Hit Points - when rolling for Hit Points during a level up, the lowest you can roll at my table is half the die. For instance, a barbarian would roll a d12 and would take a 6 if he rolled lower than 6. A Wizard would take a 2 if he rolls a 1, etc. I do this with my "boss monsters" as well. The players like it as there characters feel alittle tougher.

Skill checks - When rolling a skill check, a 1 equals -10 and a 20 equals a 30. For us it simulates a critical failure or success, since auto failure and success doesn't apply to skill checks.

A few house rules that I may apply after reading this thread are: Promethius' Skill Focus feat making the skill a class skill. Very nice. And Fax's combinations of skills into one ... Balance and Tumble into Athletics, Open Lock a part of Disable Device, Hide and Move Silently into Stealth, Spot and Listen into Awareness, and Use Magic Device + Spellcraft into Use Magic. Very kewl, both of you! I've seen other ones I may use as well.

Thanks for posting yours everyone and reading mine.

Dizlag

EDIT: changed Fax' Awareness skill to it's correct name instead of Alertness. =)

Saph
2007-11-02, 10:51 AM
Here are mine:

Resurrection/Raise Dead/Reincarnate doesn't cause the loss of a character level. Instead there's a mini-RP quest where the one casting the resurrection has to explain why the character should be brought back from the world of the dead (sometimes to a divine representative of the character's patron deity, like a planetar, sometimes to the deity himself if the character's high-level enough). Our games tend to be high-lethality, and character death already means a lot of work and loss of equipment, so knocking off a level as well is a bit much.

Spells, spell scrolls, and custom magic items aren't universally available. Whether one can be found in any given city is determined by a percentile roll - the higher level the spell and the more obscure the splatbook it comes from, the less likely it can be found.

Multiclassing doesn't give an experience penalty. Multiclass levels are usually suboptimal anyway, so stacking an XP penalty on top of that is just mean. On the other hand, excessive dip-classing is frowned upon, especially in prestige classes.

When rolling for HP each level, you're allowed to take an average result instead of rolling.
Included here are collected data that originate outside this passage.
Relaxed structures from a DFT study of interstitial H near the interface of Al2O3 on As-terminated In0.5Ga0.5As(001)

They can include metastable forms and reference structures, such as a clean host or a free molecule. Learned potentials proposed many of the starting structures, and made any amorphous part.

A periodic cell (Al116As112Ga48H9In48O162, net moment 1 μB), relaxed in HSE06:
495
Lattice="11.849 11.7451 0 -11.849 11.7451 0 -0.5169 -0.4714 31.2563" pbc="T T T"
As 4.043 4.798 0.137
As -10.88 12.441 0.237
As 0.959 12.444 0.236
As 7.955 13.792 0.236
As 4.177 16.45 0.198
As -3.68 7.664 0.294
As -3.7 19.46 0.279
As -1.217 4.758 0.393
H 5.233 5.718 0.362
As -3.771 13.159 0.359
As -1.145 16.545 0.415
H 5.283 17.477 0.386
As 0.643 6.413 0.48
As 0.699 18.221 0.492
As 3.481 9.329 0.612
As -8.309 9.356 0.632
As 9.631 9.669 0.648
As -2.123 9.533 0.684
H -2.914 14.322 0.806
In -6.032 14.58 1.348
In -5.987 8.694 1.55
In 5.806 8.689 1.536
In -0.023 2.711 1.563
Ga 2.695 11.444 1.613
Ga -9.123 11.475 1.619
In 0.028 14.46 1.595
In 5.749 14.663 1.669
Ga 8.545 11.721 1.754
Ga 2.615 5.718 1.902
Ga -2.815 5.86 1.897
In -0.043 8.504 1.913
Ga 2.67 17.447 1.906
Ga -2.815 17.632 1.872
In -0.122 20.329 1.882
Ga -2.999 11.471 2.001
As -7.627 13.076 2.931
As 4.151 13.033 3.017
As -4.449 16.023 2.989
As -4.451 4.364 3.135
As 10.109 13.101 3.117
As 4.22 7.161 3.172
As 7.264 10.138 3.198
As -1.604 13.077 3.243
As 4.23 18.93 3.177
As 1.445 4.079 3.285
As -4.543 10.071 3.292
As 1.455 10.083 3.318
As 1.469 15.846 3.309
As 1.435 21.854 3.285
As -1.664 7.23 3.528
As -1.678 19.003 3.506
In 5.688 11.634 4.643
In -6.151 11.662 4.604
Ga -8.932 14.435 4.636
Ga -3.127 14.526 4.581
Ga 8.718 14.535 4.604
In -6.076 17.373 4.602
Ga 2.861 8.597 4.702
In 11.623 11.58 4.658
Ga 2.898 14.443 4.698
In 5.742 17.445 4.697
Ga 2.837 20.366 4.681
In -0.091 5.591 4.787
Ga -3.153 8.665 4.829
Ga 8.672 8.718 4.765
In -0.139 11.545 4.772
In -0.098 17.369 4.773
As -7.676 10.148 6.123
As -10.378 13.004 6.096
As -4.494 13.064 6.084
As 7.345 13.064 6.095
As -7.626 15.921 6.136
As -4.544 18.9 6.12
As -1.789 4.192 6.178
As 1.488 7.137 6.178
As -4.534 7.161 6.205
As -1.762 10.128 6.238
As 4.172 10.128 6.159
As 10.069 10.153 6.198
As 1.502 13.011 6.182
As 4.211 15.933 6.179
As -1.795 15.953 6.15
As 1.483 18.902 6.172
In -0.124 2.73 7.584
Ga -3.14 5.701 7.645
Ga 2.841 5.66 7.606
In -0.137 8.607 7.64
In 5.761 8.643 7.622
In -6.104 8.684 7.635
Ga -9.053 11.562 7.625
Ga -3.142 11.621 7.621
Ga 8.702 11.621 7.62
In -6.052 14.488 7.638
In -0.147 14.496 7.592
Ga 2.82 17.423 7.621
Ga -3.146 17.469 7.605
In -0.156 20.377 7.612
Ga 2.826 11.554 7.679
In 5.798 14.488 7.657
As -4.496 4.247 9.126
As 1.44 4.225 9.066
As 4.17 7.15 9.071
As -1.769 7.171 9.11
As -10.416 10.098 9.099
As -4.494 10.147 9.094
As 1.442 10.088 9.122
As 7.356 10.131 9.083
As -7.672 13.03 9.101
As 4.195 13.031 9.136
As -1.753 13.058 9.075
As 10.101 13.052 9.071
As -4.496 16.004 9.098
As 1.427 15.981 9.077
As -1.778 18.929 9.087
As 4.162 18.911 9.072
Ga -3.093 2.781 10.544
In -0.187 5.662 10.549
Ga -9.042 14.521 10.547
Ga -3.102 14.54 10.534
In -0.202 17.425 10.544
In 5.731 5.706 10.578
Ga 2.804 8.584 10.563
Ga -3.131 8.681 10.573
Ga 8.719 8.68 10.572
In -12.017 11.58 10.551
In -6.072 11.585 10.602
In -0.168 11.584 10.552
In 5.795 11.568 10.613
Ga 2.801 14.527 10.554
In 5.723 17.46 10.578
Ga 2.791 20.342 10.555
As 1.389 7.131 12.015
As -4.531 7.201 12.015
As -7.648 10.037 12.001
As 4.208 10.029 12.009
As -10.449 13.099 11.999
As -4.466 13.121 12.024
As 1.399 13.1 12.002
As 7.392 13.11 12.033
As -4.529 18.944 12.016
As 1.381 18.885 12.011
As -1.743 4.187 12.062
As 4.149 4.226 12.066
As -1.75 10.149 12.052
As 10.1 10.145 12.053
As -1.75 15.939 12.056
As 4.145 15.976 12.068
Ga -9.039 11.571 13.322
Ga 2.812 11.569 13.321
Ga -3.175 5.689 13.415
Ga -3.176 17.435 13.42
Ga 2.696 5.647 13.509
In -0.165 8.632 13.499
Ga -3.072 11.707 13.498
Ga 8.784 11.701 13.508
In 5.811 14.559 13.549
Ga 2.689 17.397 13.506
In -0.168 20.377 13.505
In -0.145 2.764 13.612
In -6.082 8.622 13.595
In 5.772 8.616 13.603
In -0.151 14.515 13.607
In -6.036 14.561 13.553
As -10.415 10.226 14.826
As 1.436 10.225 14.824
As -7.691 12.984 14.804
As 4.156 12.983 14.804
As -1.86 7.132 14.869
As -4.433 10.249 14.898
As 7.421 10.244 14.905
As -1.859 18.874 14.877
As 4.025 18.858 14.944
As 4.027 7.109 14.951
As -4.531 4.397 15.054
As -4.529 16.141 15.061
As -1.698 1.324 15.16
As 1.401 4.224 15.155
As -1.703 13.071 15.153
As 1.396 15.969 15.153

If you choose to roll, though, you're stuck with what you get.

Infinite loops do not work, ever, unless you want to deal with the consequences of every NPC who's ever existed having access to them, too. (You don't.)

- Saph

Gerrtt
2007-11-02, 11:10 AM
Well, the house rule seems ok, but coming up with it in the middle of the player's assignment of skill points could be a little unfair whether he was correcting for past mistakes, just got the idea or had it planned from level 1.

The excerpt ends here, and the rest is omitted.